I guess if they were my husband and it was for his job or something but other than that, I don't know. That's hard right now, at least for me, just because I have a lot of roots and things here that I've established and gotten used to, but maybe if they were really the love of my life or something and where I'd be going wasn't that bad or too remote/different.
My wife was born in a different country. She wanted to go visit her country I decided we should just buy a house so we can visit or stay whenever we wanted. Basically any place we have visited that she really liked we have bought property and houses. Far simpler than trying to sort out hotel rooms and reservations. We just fly in drive to the house and boom place to stay for our time there.
If she's my dream girl in every way (kind and intelligent, same views, same interests, same way of thinking, same way of communicating, same sense of humor, same love languages, sexually and physically compatible, etc) there isn't a place in the world I would not go for that girl.

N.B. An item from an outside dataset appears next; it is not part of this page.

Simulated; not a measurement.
{"formula": "BaYZn2", "space_group": "P4/mmm", "property": "electric field gradients and quadrupole couplings", "method": {"name": "r²SCAN", "program": "dft", "known_error": "In our tests on 74 crystals, 83 quadrupole couplings of various elements lay typically 10% from the measured ones, and within 25% four times in five, though small ones can be far off."}, "notes": ["The gradients are for atoms at rest. Vzz is the tensor's principal value of largest size. A coupling is the size of eQVzz/h, for the isotope's tabulated quadrupole moment Q (Stone, IAEA, INDC(NDS)-0833, 2021)."], "caution": "Some of these results are doubtful; see the notes after them.", "values": {"sites": {"Ba": {"Vzz_1e21_V_per_m2": -10.8, "asymmetry": 0.0, "isotope": "137Ba", "quadrupole_coupling_size_MHz": 61.4, "highest_NQR_line_MHz": 30.7}, "Y": {"Vzz_1e21_V_per_m2": 7.51, "asymmetry": 0.0}, "Zn": {"Vzz_1e21_V_per_m2": -1.78, "asymmetry": 0.0, "Vzz_axis": "along c (towards a neighbouring Zn)", "isotope": "67Zn", "quadrupole_coupling_size_MHz": 5.26, "highest_NQR_line_MHz": 1.58}}}, "structure": {"cell": {"a": 3.769, "c": 7.72}, "sites": [["Ba", "1a", 0, 0, 0], ["Y", "1b", 0, 0, 0.5], ["Zn", "2h", 0.5, 0.5, 0.31]], "relaxed_in": "r²SCAN", "starting_structure": "a calculated one from the Alexandria database"}, "ground_state": {"method": "r²SCAN", "program": "dft", "energy_above_hull_meV_per_atom": 86, "magnetic_order": "none"}, "notes_on_the_results": {"notes": ["At Ba and Y, a coarser mesh of k-points may change the gradient by up to a quarter, or by 0.04 × 10²¹ V/m² where it is small."]}, "run_times": {"this_property": ["r²SCAN single point with electric field gradients (4 atoms, 8,820 k-points): 27 s on 16 vCPUs (Intel Xeon).", "r²SCAN single point with electric field gradients (4 atoms, 3,584 k-points): 38 s on 4 vCPUs (Intel Xeon).", "Together these used 9.7 vCPU-minutes."]}}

I mean if I'm absolutely head over heels and the circumstances made that the only way and truly trust the person then yes I would.
That said Visas and getting residence in certain countries is not always a simple task. The logistics could be complicated and monetarily costly
Absolutely. I'm moving to Mexico shortly. I know my future wife is there, I've already spent significant time in villages there. I hope she doesn't want to come here though, because I'm not coming back. No desire to. Most there though, if you're doing all right and a decent person, they just want to be with you period, regardless of where. They wouldn't want to leave their family anyhow, it's HUGE there... and I wouldn't want her to anyhow.

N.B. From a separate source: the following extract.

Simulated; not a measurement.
{"formula": "Ca2Cu15Ga2", "space_group": "R-3m", "property": "plasma frequency and Fermi velocity", "method": {"name": "r²SCAN", "program": "The DFT code and BoltzTraP2 26.3.1", "known_error": "In our tests on 28 metals, its plasma frequencies missed the measured ones by 13% in the median and were mostly too high, most of all in the magnets Fe and FeSn, at 1.7 and 2.6 times the measured."}, "notes": ["BoltzTraP2 interpolated the bands from 4879 irreducible k-points. The sums over the Fermi surface are at 300 K, without spin–orbit coupling. The plasma frequency is Drude's, unscreened. All electrons are taken to have one mean free path λ, which isn't calculated. Correlations that make electrons heavier are left out."], "structure": {"cell": {"a": 8.55, "c": 12.468}, "sites": [["Ca", "6c", 0, 0, 0.3481], ["Cu", "9d", 0.5, 0, 0.5], ["Cu", "18f", 0.2987, 0, 0], ["Cu", "18h", 0.1652, 0.8348, 0.1785], ["Ga", "6c", 0, 0, 0.1019]], "relaxed_in": "r²SCAN", "starting_structure": "a calculated one from the Alexandria database"}, "values": {"plasma_frequency_eV": 4.99, "rms_fermi_velocity_1e5_m_per_s": 5.94, "resistivity_times_mean_free_path_1e-16_ohm_m2": 12.4, "lowest_plasma_frequency_eV": 4.97, "highest_plasma_frequency_eV": 5.03, "resistivity_times_mean_free_path_along_best_axis_1e-16_ohm_m2": 12.3, "resistivity_times_mean_free_path_along_worst_axis_1e-16_ohm_m2": 12.6}, "ground_state": {"method": "r²SCAN", "program": "dft", "energy_above_hull_meV_per_atom": 37, "magnetic_order": "none"}, "notes_on_the_results": {"notes": ["The plasma frequency is 4.97 eV in the ab plane and 5.03 along c, with a root mean square of 4.99. On their own k-mesh, these sums have 0.37 states per eV and atom at the Fermi level.", "The resistivity times λ is 12.3 × 10⁻¹⁶ Ω m² in the ab plane and 12.6 along c, with a harmonic mean of 12.4."]}, "run_times": {"this_property": ["r²SCAN single point with band energies, 24 runs (19 atoms, 175 k-points): from 19 s (bands at 44 k-points) to 1.9 min (bands at 488 k-points) on 16 vCPUs (Intel Xeon), summing to 33 min.", "BoltzTraP2, band interpolation and Boltzmann transport, 5 runs (19 atoms, 8 bands): from 3 s (44 irreducible k-points) to 28 s (1,794 irreducible k-points) on 4 vCPUs (AMD EPYC), summing to 49 s.", "BoltzTraP2, band interpolation and Boltzmann transport (19 atoms, 8 bands, 4,879 irreducible k-points): 1.8 min on 32 vCPUs (AMD EPYC).", "Together these used 9.9 vCPU-hours."]}}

If I understood how the family would be provided for. I have a solid job, not extravagant but enough for me and kids to live. My OH is native to south america, if she wanted to move back, I'd have to be confident we'd have a decent income
I have no problem with relocation. My company allows me to work from almost any country in the world... I would only need to realign meeting times and voilà
I’m not sure. It would really depend on the circumstances and what was going on in my life at the time. I might want them to be the one who relocates for me.
No, i would not. Sorry im established, own my home, and have a career i have been at for a decade. there is no chance in hell, even if she was perfect and ms right. Thank god im not in that boat though, im married lol.
I’d move to another house but I don’t think I’d move to another country. I’d be scared to be in another country because what if I need help or things don’t workout and I’m alone in a place I don’t know.
In the past no, but now that my income is very flexible, I certainly would if it was the right person.
I wouldn't have a "partner" , girlfriend, or wife in another country. That's not a real relationship, it's just bullshit.
No. Not to another country. Probably not even to another town because my family is here.
Yeah, if it’s someone I decided to be with and we build a strong foundation as a couple.
Was planning to do it for my last relationship but unfortunately lockdown lasted to long.
I sure would think you would want to get your partner close to you.
Yeah, I would be willing.. I would miss the fam, but I could just always visit, and it's not like they are necessarily keeping where I am..
We relocated to another country, but we both wanted to do it. I would never move just for a man alone.
I was seeing a woman who lived in Mexico City for a year and a half on alternate weekends before moving there - a year later she cheated on me and I left her and moved back to the US.